2. The light sensor according to claim 1 , wherein the plurality of delay times are sequentially decreased or increased at an equal time interval.
3. The light sensor according to claim 1 , wherein there is a delay time with a longest time length among the plurality of delay times, and a time length of the delay time with the longest time length is equal to a time length of one count bit of the time-to-digital converter.
4. The light sensor according to claim 1 , wherein a time length difference between any two adjacent delay times among the plurality of delay times is less than a time length of one count bit of the time-to-digital converter.
5. The light sensor according to claim 1 , further comprising at least another sensing sub-pixel, wherein the at least another sensing sub-pixel and the sensing sub-pixel belong to a same pixel, and the sensing sub-pixel and the at least another sensing sub-pixel are sequentially exposed in each of the plurality of sensing periods.
6. The light sensor according to claim 5 , wherein a plurality of exposure periods of the sensing sub-pixel and the at least another sensing sub-pixel in the each of the plurality of sensing periods are partially overlapped.
7. A ranging method, suitable for a light sensor, the light sensor comprising a light source, a sensing sub-pixel, and a control circuit, wherein the sensing sub-pixel comprises a diode, and the control circuit comprises a time-to-digital converter, the ranging method comprising:
operating the diode through the control circuit in a Geiger mode or an avalanche linear mode;
sequentially delaying a plurality of light emission times of the light source in a plurality of consecutive sensing periods through the control circuit according to a plurality of delay times during the plurality of consecutive sensing periods;
sequentially monitoring whether a plurality of digital values sequentially outputted by the time-to-digital converter corresponding to the plurality of sensing periods have changed through the control circuit; and
calculating a distance value according to the plurality of digital values and a corresponding delay sequence through the control circuit when the control circuit determined that the plurality of digital values have changed for a first time.
8. The ranging method according to claim 7 , wherein the plurality of delay times are sequentially decreased or increased at an equal time interval.
9. The ranging method according to claim 7 , wherein there is a delay time with a longest time length among the plurality of delay times, and a time length of the delay time with the longest time length is equal to a time length of one count bit of the time-to-digital converter.
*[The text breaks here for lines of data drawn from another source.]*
The nominal charges in DyZnBi2Cl11 are Dy +3, Zn +2, Bi +3 and Cl -1. A search with a learned interatomic potential found its low states, of which a few were chosen to stand for the rest. The states were relaxed in DFT (VASP 6.6.1, r²SCAN+rVV10, PAW, a cutoff of 600 eV, no spin-orbit coupling and no U), keeping their symmetry. They were picked by the potential's energies, as the lowest states of the close polymorphs and of some unlike ones, with samples of the orderings, so some low states are left out. The relaxations used a coarser k-mesh than the final energies and bands. The 4f electrons of Dy were held in the core. A structure is given by its space group, its conventional cell in Å and degrees, and one atom of each site, with its Wyckoff position and fractional coordinates. Wave vectors and meshes refer to the primitive cell that was calculated, which isn't always the one printed. An atom's neighbours are those within 1.2 times the distance of its nearest, with each distance scaled by the two atoms' covalent radii, and any within the sum of those radii.

F3-4, an ordering of polymorph F3, has 45 atoms in the cell that was calculated.
Relaxed:
P1; a 6.283, b 11.175, c 17.869, α 75.3, β 84.6, γ 77.0
Dy 0.172 0.833 0.953
Dy 0.971 0.907 0.192
Dy 0.851 0.154 0.958
Zn 0.894 0.352 0.498
Zn 0.047 0.670 0.407
Zn 0.525 0.661 0.502
Bi 0.061 0.085 0.668
Bi 0.594 0.194 0.259
Bi 0.528 0.484 0.973
Bi 0.362 0.744 0.722
Bi 0.697 0.398 0.724
Bi 0.290 0.557 0.198
Cl 0.173 0.339 0.214
Cl 0.929 0.874 0.687
Cl 0.431 0.118 0.387
Cl 0.596 0.722 0.954
Cl 0.355 0.933 0.795
Cl 0.655 0.467 0.112
Cl 0.843 0.991 0.869
Cl 0.404 0.973 0.600
Cl 0.917 0.141 0.521
Cl 0.596 0.414 0.305
Cl 0.132 0.596 0.047
Cl 0.692 0.769 0.398
Cl 0.259 0.533 0.703
Cl 0.541 0.989 0.213
Cl 0.945 0.381 0.955
Cl 0.707 0.592 0.800
Cl 0.993 0.133 0.109
Cl 0.158 0.669 0.862
Cl 0.696 0.664 0.607
Cl 0.162 0.740 0.502
Cl 0.973 0.029 0.304
Cl 0.492 0.243 0.042
Cl 0.862 0.679 0.214
Cl 0.607 0.200 0.689
Cl 0.076 0.464 0.400
Cl 0.274 0.048 0.954
Cl 0.038 0.252 0.799
Cl 0.323 0.807 0.111
Cl 0.517 0.312 0.861
Cl 0.062 0.356 0.607
Cl 0.541 0.452 0.507
Cl 0.263 0.737 0.301
Cl 0.822 0.917 0.048
Dy has 7 or 8 Cl at 2.61–3.01 Å; Zn has 4 Cl at 2.26–2.31 Å; Bi has 5 to 7 Cl at 2.44–3.13 Å (uncounted ones from 3.16).
By those neighbours, the Dy polyhedra share edges and faces with one another and form isolated groups; the Zn polyhedra share corners with one another and form chains; the Bi polyhedra share corners, edges and faces with one another and form chains. All the bonds between cations and anions together form a three-dimensional network.
Volume 26.26 Å³/atom. Energy +2.8 meV/atom above DFT's lowest, where the learned potential had +1.7 above its own lowest of these.
On the final k-mesh, 4×2×2, the largest force is 0.030 eV/Å.
The gap is 3.60 eV, and the smallest direct one 3.73 eV.
The valence top lies at k = (0.000, 0.000, 0.500) in the calculated cell's axes, and is 90% Cl p and 7% Bi s. Its inverse masses along x, y and z are 0.29, 0.14 and 0.00 per electron mass.
The conduction bottom lies at k = (0.500, 0.500, 0.500) in the calculated cell's axes, and is 70% Bi p, 15% Cl p, 9% Cl s and 4% Dy d. Its inverse masses along x, y and z are 0.68, 1.72 and 0.06 per electron mass.
The relaxation and the bands in r²SCAN+rVV10 took 15900 s on 60 CPU cores (AMD EPYC).

S106, an ordered state of polymorph S83, has 60 atoms in the cell that was calculated.
Relaxed:
P1; a 3.848, b 20.620, c 20.754, α 71.9, β 90.0, γ 89.9
Dy 0.653 0.303 0.123
Dy 0.653 0.556 0.370
Dy 0.652 0.801 0.625
Dy 0.651 0.054 0.871
Zn 0.146 0.789 0.115
Zn 0.134 0.895 0.234
Zn 0.646 0.271 0.590
Zn 0.663 0.154 0.481
Bi 0.158 0.537 0.862
Bi 0.644 0.393 0.732
Bi 0.151 0.164 0.011
Bi 0.652 0.666 0.001
Bi 0.151 0.421 0.255
Bi 0.116 0.030 0.364
Bi 0.153 0.663 0.513
Bi 0.151 0.917 0.760
Cl 0.153 0.293 0.223
Cl 0.150 0.425 0.634
Cl 0.654 0.437 0.889
Cl 0.653 0.584 0.591
Cl 0.152 0.201 0.135
Cl 0.651 0.176 0.905
Cl 0.152 0.378 0.047
Cl 0.653 0.624 0.793
Cl 0.150 0.323 0.818
Cl 0.652 0.270 0.000
Cl 0.154 0.507 0.747
Cl 0.153 0.541 0.473
Cl 0.152 0.688 0.902
Cl 0.646 0.733 0.162
Cl 0.654 0.343 0.334
Cl 0.153 0.456 0.380
Cl 0.653 0.429 0.151
Cl 0.152 0.633 0.298
Cl 0.148 0.784 0.007
Cl 0.653 0.547 0.979
Cl 0.653 0.527 0.246
Cl 0.152 0.605 0.092
Cl 0.152 0.791 0.725
Cl 0.139 0.898 0.123
Cl 0.643 0.932 0.391
Cl 0.652 0.085 0.089
Cl 0.152 0.699 0.636
Cl 0.652 0.676 0.407
Cl 0.151 0.877 0.550
Cl 0.643 0.122 0.298
Cl 0.635 0.838 0.280
Cl 0.652 0.769 0.502
Cl 0.140 0.004 0.243
Cl 0.152 0.041 0.973
Cl 0.162 0.202 0.425
Cl 0.650 0.276 0.698
Cl 0.652 0.838 0.839
Cl 0.151 0.952 0.883
Cl 0.651 0.926 0.655
Cl 0.151 0.129 0.797
Cl 0.147 0.318 0.533
Cl 0.665 0.045 0.476
Cl 0.651 0.022 0.749
Cl 0.653 0.159 0.589
Dy has 8 Cl at 2.64–2.85 Å; Zn has 4 Cl at 2.27–2.31 Å; Bi has 6 to 8 Cl at 2.64–3.16 Å (uncounted ones from 3.24).
By those neighbours, the Dy polyhedra share faces with one another and form chains; the Zn polyhedra share corners with one another and form chains; the Bi polyhedra share corners, edges and faces with one another and form chains. All the bonds between cations and anions together form sheets.
Volume 26.08 Å³/atom. Energy +1.8 meV/atom above DFT's lowest, where the learned potential had +2.6 above its own lowest of these.
On the final k-mesh, 6×2×2, the largest force is 0.022 eV/Å.
The gap is 3.51 eV, and direct.
The valence top lies at k = (0.000, 0.000, 0.000) in the calculated cell's axes, and is 81% Cl p and 17% Bi s. Its inverse masses along x, y and z are 0.92, 0.63 and 0.40 per electron mass.
The conduction bottom lies at k = (0.000, 0.000, 0.000) in the calculated cell's axes, and is 73% Bi p, 12% Cl p and 10% Cl s. Its inverse masses along x, y and z are 2.42, 0.29 and 0.18 per electron mass.
The relaxation and the bands in r²SCAN+rVV10 took 14937 s on 16 CPU cores (Intel(R) Xeon(R) Processor).

S377, an ordered state, has 60 atoms in the cell that was calculated.
Relaxed:
P1; a 8.602, b 13.749, c 14.287, α 89.9, β 72.5, γ 89.9
Dy 0.506 0.566 0.895
Dy 0.982 0.496 0.940
Dy 0.478 0.577 0.404
Dy 0.520 0.077 0.596
Zn 0.620 0.650 0.150
Zn 0.389 0.156 0.847
Zn 0.611 0.641 0.647
Zn 0.384 0.144 0.354
Bi 0.505 0.065 0.101
Bi 0.144 0.324 0.153
Bi 0.861 0.819 0.845
Bi 0.027 0.000 0.062
Bi 0.970 0.504 0.417
Bi 0.209 0.357 0.606
Bi 0.789 0.858 0.397
Bi 0.026 0.005 0.586
Cl 0.549 0.192 0.943
Cl 0.429 0.007 0.776
Cl 0.567 0.503 0.227
Cl 0.470 0.686 0.046
Cl 0.562 0.740 0.784
Cl 0.658 0.443 0.978
Cl 0.346 0.936 0.020
Cl 0.431 0.246 0.219
Cl 0.835 0.997 0.798
Cl 0.717 0.913 0.044
Cl 0.280 0.419 0.958
Cl 0.171 0.497 0.203
Cl 0.147 0.101 0.184
Cl 0.107 0.859 0.901
Cl 0.898 0.371 0.094
Cl 0.848 0.603 0.823
Cl 0.219 0.622 0.867
Cl 0.125 0.162 0.942
Cl 0.886 0.649 0.062
Cl 0.786 0.129 0.138
Cl 0.044 0.363 0.799
Cl 0.952 0.861 0.204
Cl 0.497 0.214 0.463
Cl 0.449 0.995 0.283
Cl 0.555 0.493 0.720
Cl 0.501 0.713 0.537
Cl 0.543 0.750 0.285
Cl 0.637 0.450 0.479
Cl 0.361 0.951 0.521
Cl 0.457 0.253 0.710
Cl 0.755 0.040 0.395
Cl 0.707 0.905 0.593
Cl 0.289 0.406 0.410
Cl 0.245 0.540 0.608
Cl 0.174 0.131 0.669
Cl 0.070 0.874 0.414
Cl 0.926 0.375 0.589
Cl 0.825 0.630 0.332
Cl 0.202 0.642 0.381
Cl 0.116 0.136 0.437
Cl 0.880 0.635 0.565
Cl 0.794 0.142 0.621
Cl 0.942 0.307 0.323
Cl 0.055 0.805 0.673
Dy has 7 or 8 Cl at 2.61–3.04 Å; Zn has 4 Cl at 2.25–2.32 Å; Bi has 4 to 8 Cl at 2.51–3.07 Å (uncounted ones from 3.03).
By those neighbours, the Dy polyhedra share edges with one another and form isolated groups and chains; no two Zn share an anion; the Bi polyhedra share corners and edges with one another and form isolated groups and sheets. All the bonds between cations and anions together form sheets.
Volume 26.86 Å³/atom. Energy +11.8 meV/atom above DFT's lowest, where the learned potential had +6.0 above its own lowest of these.
On the final k-mesh, 3×2×2, the largest force is 0.041 eV/Å.
The gap is 3.87 eV, and direct to within 0.005 eV.
The valence top lies at k = (0.333, 0.500, 0.500) in the calculated cell's axes, and is 81% Cl p and 14% Bi s. Its inverse masses along x, y and z are 0.25, 0.37 and 0.16 per electron mass.
The conduction bottom lies at k = (0.333, 0.000, 0.500) in the calculated cell's axes, and is 71% Bi p, 18% Cl p and 6% Cl s. Its inverse masses along x, y and z are -0.04, 0.05 and 0.45 per electron mass.
The relaxation and the bands in r²SCAN+rVV10 took 4674 s on 60 CPU cores (AMD EPYC).

S587, an ordered state, has 30 atoms in the cell that was calculated.
Relaxed:
P21; a 7.278, b 13.591, c 8.573, α 90.0, β 105.0, γ 90.0
Dy 2a 0.737 0.068 0.014
Zn 2a 0.229 0.139 0.125
Bi 2a 0.641 0.004 0.485
Bi 2a 0.238 0.855 0.698
Cl 2a 0.549 0.694 0.000
Cl 2a 0.922 0.491 0.926
Cl 2a 0.966 0.240 0.061
Cl 2a 0.555 0.945 0.163
Cl 2a 0.806 0.535 0.293
Cl 2a 0.360 0.411 0.194
Cl 2a 0.149 0.619 0.655
Cl 2a 0.667 0.365 0.566
Cl 2a 0.748 0.137 0.726
Cl 2a 0.626 0.645 0.607
Cl 2a 0.895 0.842 0.509
Dy has 7 Cl at 2.62–2.83 Å; Zn has 4 Cl at 2.27–2.30 Å; Bi has 4 or 7 Cl at 2.46–3.04 Å.
By those neighbours, no two Dy share an anion; no two Zn share an anion; the Bi polyhedra share corners and edges with one another and form chains. All the bonds between cations and anions together form sheets.
Volume 27.31 Å³/atom. Energy +13.8 meV/atom above DFT's lowest, where the learned potential had +7.3 above its own lowest of these.
On the final k-mesh, 4×3×2, the largest force is 0.026 eV/Å.
The gap is 3.86 eV, and the smallest direct one 3.90 eV.
The valence top lies at B, and is 79% Cl p and 18% Bi s. Its inverse masses along x, y and z are 0.14, 0.26 and 0.97 per electron mass.
The conduction bottom lies at Y_2, and is 73% Bi p, 17% Cl p and 6% Cl s. Its inverse masses along x, y and z are 0.72, 0.71 and 0.20 per electron mass.
The relaxation and the bands in r²SCAN+rVV10 took 1504 s on 60 CPU cores (AMD EPYC).

S69, an ordered state of polymorph S70, has 30 atoms in the cell that was calculated.
Its relaxation, from the learned potential's structure, with the volume in Å³/atom, the pressure in GPa, the largest force in eV/Å and the energy in meV/atom above the last step's:
25.921 +0.64 0.435 +5.05
26.443 +0.25 0.424 +5.64
25.882 +0.24 0.164 +1.30
25.872 +0.16 0.082 +0.47
25.803 +0.18 0.036 +0.11
25.854 +0.07 0.015 0.00
Relaxed:
P1; a 3.845, b 12.088, c 16.720, α 86.4, β 90.0, γ 90.0
Dy 0.561 0.818 0.455
Dy 0.061 0.859 0.700
Zn 0.564 0.346 0.733
Zn 0.575 0.329 0.508
Bi 0.057 0.851 0.204
Bi 0.579 0.347 0.242
Bi 0.051 0.343 0.970
Bi 0.565 0.839 0.951
Cl 0.061 0.934 0.538
Cl 0.067 0.215 0.313
Cl 0.564 0.453 0.840
Cl 0.561 0.009 0.688
Cl 0.060 0.932 0.360
Cl 0.561 0.737 0.112
Cl 0.061 0.667 0.464
Cl 0.064 0.241 0.748
Cl 0.570 0.445 0.612
Cl 0.561 0.729 0.303
Cl 0.074 0.225 0.523
Cl 0.060 0.954 0.043
Cl 0.557 0.189 0.945
Cl 0.570 0.432 0.388
Cl 0.560 0.009 0.201
Cl 0.061 0.957 0.850
Cl 0.561 0.740 0.617
Cl 0.061 0.681 0.954
Cl 0.055 0.246 0.115
Cl 0.557 0.463 0.043
Cl 0.561 0.750 0.796
Cl 0.066 0.505 0.220
Dy has 8 Cl at 2.64–2.85 Å; Zn has 4 Cl at 2.28–2.30 Å; Bi has 7 or 8 Cl at 2.64–3.22 Å.
By those neighbours, the Dy polyhedra share edges and faces with one another and form chains; the Zn polyhedra share corners with one another and form chains; the Bi polyhedra share corners, edges and faces with one another and form chains. All the bonds between cations and anions together form sheets.

S69, relaxed in DFT, seen along a (left) and as one sheet, face on (right), with its conventional cell outlined. Polyhedra are drawn round Dy, Zn and Bi.

Volume 25.85 Å³/atom. Energy +0.7 meV/atom above DFT's lowest, where the learned potential had +1.1 above its own lowest of these.
On the final k-mesh, 6×2×2, the largest force is 0.024 eV/Å.
The gap is 3.44 eV, and the smallest direct one 3.47 eV.
The valence top lies at Y, and is 87% Cl p and 7% Bi s. Its inverse masses along x, y and z are 0.40, 0.16 and 1.45 per electron mass.
The conduction bottom lies at Γ, and is 72% Bi p, 11% Cl p, 11% Cl s and 3% Dy d. Its inverse masses along x, y and z are 2.42, 0.56 and 0.42 per electron mass.
The relaxation and the bands in r²SCAN+rVV10 took 1762 s on 60 CPU cores (AMD EPYC).
The bands nearest the valence top, in eV from it:
Γ: -0.42 -0.38 -0.35 -0.33 -0.30 -0.27 -0.21 -0.09 3.44 3.71 3.79 4.07 4.23 4.28 4.48 4.54
X: -0.71 -0.66 -0.62 -0.49 -0.48 -0.43 -0.35 -0.34 3.96 4.24 4.55 4.59 4.66 4.78 4.81 4.83
Y: -0.43 -0.38 -0.35 -0.34 -0.33 -0.25 -0.23 0.00 3.47 3.73 3.78 4.05 4.20 4.29 4.40 4.46
Z: -0.45 -0.41 -0.35 -0.34 -0.32 -0.26 -0.19 -0.13 3.55 3.58 3.81 4.11 4.14 4.30 4.45 4.56
R: -0.66 -0.62 -0.58 -0.47 -0.47 -0.46 -0.29 -0.29 3.93 4.27 4.54 4.60 4.66 4.70 4.83 4.88
T: -0.43 -0.42 -0.37 -0.35 -0.32 -0.30 -0.24 -0.01 3.58 3.60 3.81 4.09 4.11 4.31 4.38 4.49
U: -0.67 -0.62 -0.62 -0.50 -0.47 -0.41 -0.30 -0.29 3.95 4.28 4.54 4.58 4.68 4.72 4.85 4.89
V: -0.68 -0.61 -0.58 -0.53 -0.50 -0.43 -0.34 -0.33 3.94 4.24 4.55 4.60 4.66 4.74 4.78 4.83
0.5 of the way from Γ to X: -0.52 -0.47 -0.44 -0.42 -0.36 -0.28 -0.19 -0.15 4.00 4.27 4.38 4.45 4.51 4.67 4.68 4.80
0.5 of the way from Y to Γ: -0.44 -0.37 -0.35 -0.34 -0.28 -0.25 -0.24 -0.04 3.45 3.72 3.79 4.06 4.21 4.28 4.43 4.50
0.5 of the way from Γ to Z: -0.43 -0.40 -0.35 -0.34 -0.30 -0.28 -0.20 -0.11 3.48 3.67 3.80 4.08 4.19 4.29 4.46 4.56
0.5 of the way from R to Γ: -0.51 -0.47 -0.44 -0.42 -0.38 -0.30 -0.23 -0.17 4.01 4.25 4.36 4.47 4.54 4.65 4.72 4.78
0.5 of the way from Γ to T: -0.44 -0.38 -0.35 -0.35 -0.30 -0.28 -0.24 -0.05 3.49 3.68 3.80 4.07 4.18 4.29 4.43 4.51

10. The ranging method according to claim 7 , wherein a time length difference between any two adjacent delay times among the plurality of delay times is less than a time length of one count bit of the time-to-digital converter.
11. The ranging method according to claim 7 , further comprising at least another sensing sub-pixel, wherein the at least another sensing sub-pixel and the sensing sub-pixel belong to a same pixel, and the sensing sub-pixel and the at least another sensing sub-pixel are sequentially exposed in each of the plurality of sensing periods.
12. The ranging method according to claim 11 , wherein a plurality of exposure periods of the sensing sub-pixel and the at least another sensing sub-pixel in the each of the plurality of sensing periods are partially overlapped.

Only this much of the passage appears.